A north-east MSP called for “urgent government action” after oil giant Shell said yesterday it was axeing 90 onshore roles in Aberdeen.
Labour’s Lewis Macdonald said it highlighted a need for support to protect jobs and skills in the UK oil and gas industry amid “the ongoing impact of the downturn” caused by a sharp slump in oil prices.
“The failure of other parties to act makes the result of next week’s general election even more important,” he added.
But there is hope for the Shell and agency workers affected, as Chrysaor, the company buying a package of North Sea assets from the oil major, is recruiting.
In January, Shell announced a deal to sell its interests in nine UK North Sea fields and a 10% stake in Schiehallion, west of Shetland, to Chrysaor for up to £3billion.
The deal is expected to go through in the second half of 2017.
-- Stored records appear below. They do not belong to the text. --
Computed values

Crystal, Symmetry, System, Functional, Remark, Result, lab value
cubic Ca3AlO, Pm-3m, -, r²SCAN, -, "density of states within about 0.2 eV of the Fermi level 0.657 states/eV per atom; Drude plasma energy (mean over directions) 3.741 eV; resistivity times mean free path, ρλ (mean over directions) 15.54 10⁻¹⁶ Ω m²", -
orthorhombic Mo2PtRh, Cmmm, -, MS-PBEl, -, density of states within about 0.2 eV of the Fermi level 0.653 states/eV per atom; mean Fermi velocity 4.988 10⁵ m/s, -
tetragonal Al4RhNi, I4/mmm, cell parameters taken from Mg4RhNi, optB86b-vdW, -, density of states within about 0.2 eV of the Fermi level 0.475 states/eV per atom, -
BaCuSn, P-6m2, on the lattice of BaAuSn, MVS, -, density of states within about 0.2 eV of the Fermi level 0.657 states/eV per atom; mean Fermi velocity 4.387 10⁵ m/s, -
tetragonal PbSiGe6, I-4, (001) plane strained biaxially by +1%, GFN1-xTB (tight binding), -, "density of states within about 0.2 eV of the Fermi level 0.035 states/eV per atom; energy relative to the unstrained cell 1.431 meV/atom; mean in-plane stress, positive in tension 0.896 GPa", -
Cu2Pt, Fd-3m, -, rMS-RPBEl, -, density of states within about 0.2 eV of the Fermi level 0.339 states/eV per atom, -
tetragonal MgRh2PdB, P4/mmm, -, HSE06, -, density of states within about 0.2 eV of the Fermi level 0.719 states/eV per atom, -
tetragonal SrYAl4, I-4m2, -, PBEsol, -, density of states within about 0.2 eV of the Fermi level 0.648 states/eV per atom, -
orthorhombic Mo2SbP, Pmn21, -, r2SCAN+SOC, -, density of states within about 0.2 eV of the Fermi level 0.505 states/eV per atom, -
W3Al2, P4/mbm, -, optB88-vdW, -, density of states within about 0.2 eV of the Fermi level 0.686 states/eV per atom, -
orthorhombic Zr2NbIr2, Immm, cell parameters taken from Zr2NbCo2, vdW-DF2, -, density of states within about 0.2 eV of the Fermi level 0.823 states/eV per atom, -
V2B3, Cmcm, -, SOGGA11, -, density of states within about 0.2 eV of the Fermi level 0.460 states/eV per atom, -
orthorhombic Cu2GeS2Se, Imm2, "(001) in-plane biaxial strain of +1%, no out-of-plane cell relaxation", r2SCAN+D3(BJ)-ATM, -, "density of states within about 0.2 eV of the Fermi level 0.043 states/eV per atom; energy relative to the unstrained cell 2.035 meV/atom; mean in-plane stress, positive in tension 1.670 GPa", -
orthorhombic Sr2IrSnN2, Pmmm, -, optB88-vdW, -, density of states within about 0.2 eV of the Fermi level 0.262 states/eV per atom, -
HfGeS, P4/nmm, -, PBEsol, -, "density of states within about 0.2 eV of the Fermi level 0.174 states/eV per atom; Drude plasma energy (mean over directions) 3.461 eV; Drude plasma energy (in the basal plane) 4.119 eV; Drude plasma energy (along c) 1.414 eV; resistivity times mean free path, ρλ (mean over directions) 30.09 10⁻¹⁶ Ω m²; resistivity times mean free path, ρλ (in the basal plane) 22.18 10⁻¹⁶ Ω m²", -
hexagonal IrB3, P-6m2, -, HSE06, -, density of states within about 0.2 eV of the Fermi level 0.284 states/eV per atom; mean Fermi velocity 7.343 10⁵ m/s, -
trigonal TiWS2Te2, P3m1, -, r2SCAN+rVV10, -, density of states within about 0.2 eV of the Fermi level 0.277 states/eV per atom, -
cubic ScRhCuZn, F-43m, -, LAK, -, density of states within about 0.2 eV of the Fermi level 0.559 states/eV per atom; mean Fermi velocity 5.297 10⁵ m/s, -
Hf5Pt3, P-4m2, -, LDA, -, density of states within about 0.2 eV of the Fermi level 0.689 states/eV per atom, -
MnGa2O4, P-3m1, -, LDA+U, not the ground state, density of states within about 0.2 eV of the Fermi level 0.211 states/eV per atom; spin polarisation near the Fermi level 85.09 %; largest spin moment on one atom 4.546 μB, "MnGa2O4 (spinel, Fd-3m): ordered moment = 3.6 μB (for Mn, Mn2+ on tetrahedral A sites, neutron diffraction)"
tetragonal Au2AgIn2Sn, P-4m2, (001) plane strained biaxially by -1.5%, WC, -, density of states within about 0.2 eV of the Fermi level 0.329 states/eV per atom, -
monoclinic SiSe2F5, C2/m, "+2.25% shear, axes [100] and [010]", r2SCAN+SOC, -, density of states within about 0.2 eV of the Fermi level 0.111 states/eV per atom, -
monoclinic CrAgTe4, P2/m, -, PBEsol, not the ground state, density of states within about 0.2 eV of the Fermi level 0.422 states/eV per atom; spin polarisation near the Fermi level -17.86 %; shear modulus (Hill average) 17.78 GPa; Young's modulus (Hill average) 45.82 GPa; largest spin moment on one atom 2.733 μB; Poisson's ratio (Hill average) 0.289, -
cubic TiAg3S4, P-43m, -, HSE06, -, density of states within about 0.2 eV of the Fermi level 0.443 states/eV per atom, -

It is hoped that a large number of employees affected by the cuts at Shell will find work at Chrysaor, which recently agreed terms to become the third and biggest tenant in The Capitol office development in Union Street, Aberdeen.
A spokesman for Chrysaor said the North Sea newcomer was advertising nearly 100 onshore vacancies, while both it and Shell were working together to “minimise the possibility of job losses”.
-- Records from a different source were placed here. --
First-principles data

r²SCAN run on NdPt in Cmcm finished: electron phonon coupling lambda = 0.35, three lowest branches share of lambda = 40 %, superconducting temperature without 4f moments = 0.00 K, superconducting temperature anisotropic without 4f moments = 0.00 K, Sommerfeld coefficient with phonon enhancement = 4.0 mJ/(K² mol of formula units), states of both spins at Fermi level = 0.62 per eV per atom
PBEsol+SOC run on Hf₃C₂N in #164 finished: electron phonon coupling lambda = 0.28, three lowest branches share of lambda = 13 %, superconducting temperature = 0.00 K, superconducting temperature anisotropic = 0.00 K, Sommerfeld coefficient with phonon enhancement = 2.9 mJ/(K² mol of formula units), states of both spins at Fermi level = 0.16 per eV per atom
r²SCAN run on ScRhSi₂ in #62 finished: electron phonon coupling lambda = 0.22, three lowest branches share of lambda = 10 %, superconducting temperature = 0.00 K, superconducting temperature anisotropic = 0.00 K, Sommerfeld coefficient with phonon enhancement = 1.9 mJ/(K² mol of formula units), states of both spins at Fermi level = 0.16 per eV per atom
r²SCAN run on Zr₅Ni₄Al in #83 finished: electron phonon coupling lambda = 0.49, three lowest branches share of lambda = 32 %, superconducting temperature = 0.77 K, superconducting temperature anisotropic = 0.87 K, superconducting temperature by McMillan's formula = 0.92 K, superconducting temperature by Allen and Dynes formula = 0.94 K
r²SCAN run on ErNiP in #194 finished: electron phonon coupling lambda = 0.33, three lowest branches share of lambda = 15 %, superconducting temperature without 4f moments = 0.00 K, superconducting temperature anisotropic without 4f moments = 0.00 K, Sommerfeld coefficient with phonon enhancement = 4.1 mJ/(K² mol of formula units), states of both spins at Fermi level = 0.44 per eV per atom
PBEsol run on EuMgPd in #62 finished: electron phonon coupling lambda (carriers by spin, minority) = 0.18, transport electron phonon coupling (carriers by spin, minority) = 0.18
PBEsol+SOC run on Sr2Ca6Ir in Fm-3m finished: electron phonon coupling lambda = 0.16, three lowest branches share of lambda = 23 %, superconducting temperature = 0.00 K, superconducting temperature anisotropic = 0.00 K, Sommerfeld coefficient with phonon enhancement = 22 mJ/(K² mol of formula units), states of both spins at Fermi level = 0.90 per eV per atom
r²SCAN run on ζ-Fe2N-type W₂C finished: electron phonon coupling lambda = 0.77, three lowest branches share of lambda = 16 %, superconducting temperature = 6.7 K, superconducting temperature anisotropic = 6.8 K, superconducting temperature by McMillan's formula = 7.3 K, superconducting temperature by Allen and Dynes formula = 7.7 K; vs lab value: W2C (L'3, P63/mmc): superconducting temperature 2.74 K
r²SCAN run on HoAu3Al7 in R-3c finished: electron phonon coupling lambda = 0.21, three lowest branches share of lambda = 11 %, superconducting temperature without 4f moments = 0.00 K, superconducting temperature anisotropic without 4f moments = 0.00 K, Sommerfeld coefficient with phonon enhancement = 5.8 mJ/(K² mol of formula units), states of both spins at Fermi level = 0.18 per eV per atom
r²SCAN run on Ni3InN in Pm-3m finished: electron phonon coupling lambda = 0.25, three lowest branches share of lambda = 27 %, superconducting temperature = 0.00 K, superconducting temperature anisotropic = 0.00 K, Sommerfeld coefficient with phonon enhancement = 4.3 mJ/(K² mol of formula units), states of both spins at Fermi level = 0.29 per eV per atom
r²SCAN run on Sc₂Pt in #62 finished: electron phonon coupling lambda = 0.47, three lowest branches share of lambda = 22 %, superconducting temperature = 0.61 K, superconducting temperature anisotropic = 0.65 K, superconducting temperature by McMillan's formula = 0.76 K, superconducting temperature by Allen and Dynes formula = 0.77 K
r²SCAN run on L12 TiAl₃ in #221 finished: electron phonon coupling lambda = 0.33, three lowest branches share of lambda = 41 %, superconducting temperature = 0.00 K, superconducting temperature anisotropic = 0.19 K, Sommerfeld coefficient with phonon enhancement = 6.5 mJ/(K² mol of formula units), states of both spins at Fermi level = 0.52 per eV per atom
PBEsol+SOC run on Ir₂GaAl in #123 finished: electron phonon coupling lambda = 0.19, three lowest branches share of lambda = 71 %, superconducting temperature = 0.00 K, superconducting temperature anisotropic = 0.00 K, Sommerfeld coefficient with phonon enhancement = 2.8 mJ/(K² mol of formula units), states of both spins at Fermi level = 0.25 per eV per atom
r²SCAN run on eta-Ti₃NiAl₂N finished: electron phonon coupling lambda = 0.18, three lowest branches share of lambda = 3 %, superconducting temperature = 0.00 K, superconducting temperature anisotropic = 0.00 K, Sommerfeld coefficient with phonon enhancement = 5.3 mJ/(K² mol of formula units), states of both spins at Fermi level = 0.27 per eV per atom
PBEsol+SOC run on half-Heusler MgPtSb finished: electron phonon coupling lambda = 0.36, three lowest branches share of lambda = 56 %, superconducting temperature = 0.00 K, superconducting temperature anisotropic = 0.00 K, Sommerfeld coefficient with phonon enhancement = 3.9 mJ/(K² mol of formula units), states of both spins at Fermi level = 0.40 per eV per atom
r²SCAN run on YRu₂P₂ in #139 finished: electron phonon coupling lambda = 0.40, three lowest branches share of lambda = 27 %, superconducting temperature = 0.39 K, superconducting temperature anisotropic = 0.51 K, superconducting temperature by McMillan's formula = 0.45 K, superconducting temperature by Allen and Dynes formula = 0.46 K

Chrysaor is boosting its head count in advance of its “go-live date”, he said, adding vacancies were being advertised on Shell’s systems.
A Shell spokeswoman said: “We need to alert staff to the upcoming changes before a separate open resourcing process for jobs transferring to Chrysaor under the recently announced asset sale closes.
“Many of the staff likely to be affected by the reductions have the right skills and capabilities to be competitive for the roles transferring to Chrysaor.”
The impacted roles at Shell cover a range of positions across Shell’s onshore support organisation in Aberdeen.
It is understood that half of the posts are currently filled by full-time Shell employees, while the rest are staffed by agency workers.
Shell said the job losses were not all related to the divestment of assets to Chrysaor.
It added the cuts were part of efforts to make sure Shell has a “sustainable and competitive” business in the North Sea following divestment.
Steve Phimister, Shell’s upstream vice-president for the UK and Ireland, said: “We intend to reduce the size of the organisation by approximately 90 onshore positions by the end of 2017. Offshore roles will not be impacted by this decision.
“Our aim is to ensure our organisation is appropriate to support our drive to become the most competitive and resilient oil and gas business on the UK continental shelf. We are committed to the UK North Sea and see considerable future value and opportunity; we remain a significant employer and aim to continue to invest significantly in the North Sea in the coming years.”
Visiting Aberdeen yesterday, Greg Clarke, UK secretary of state for business, energy and industrial strategy, said: “There are big opportunities in this sector and I’m absolutely determined to pursue every one of them.”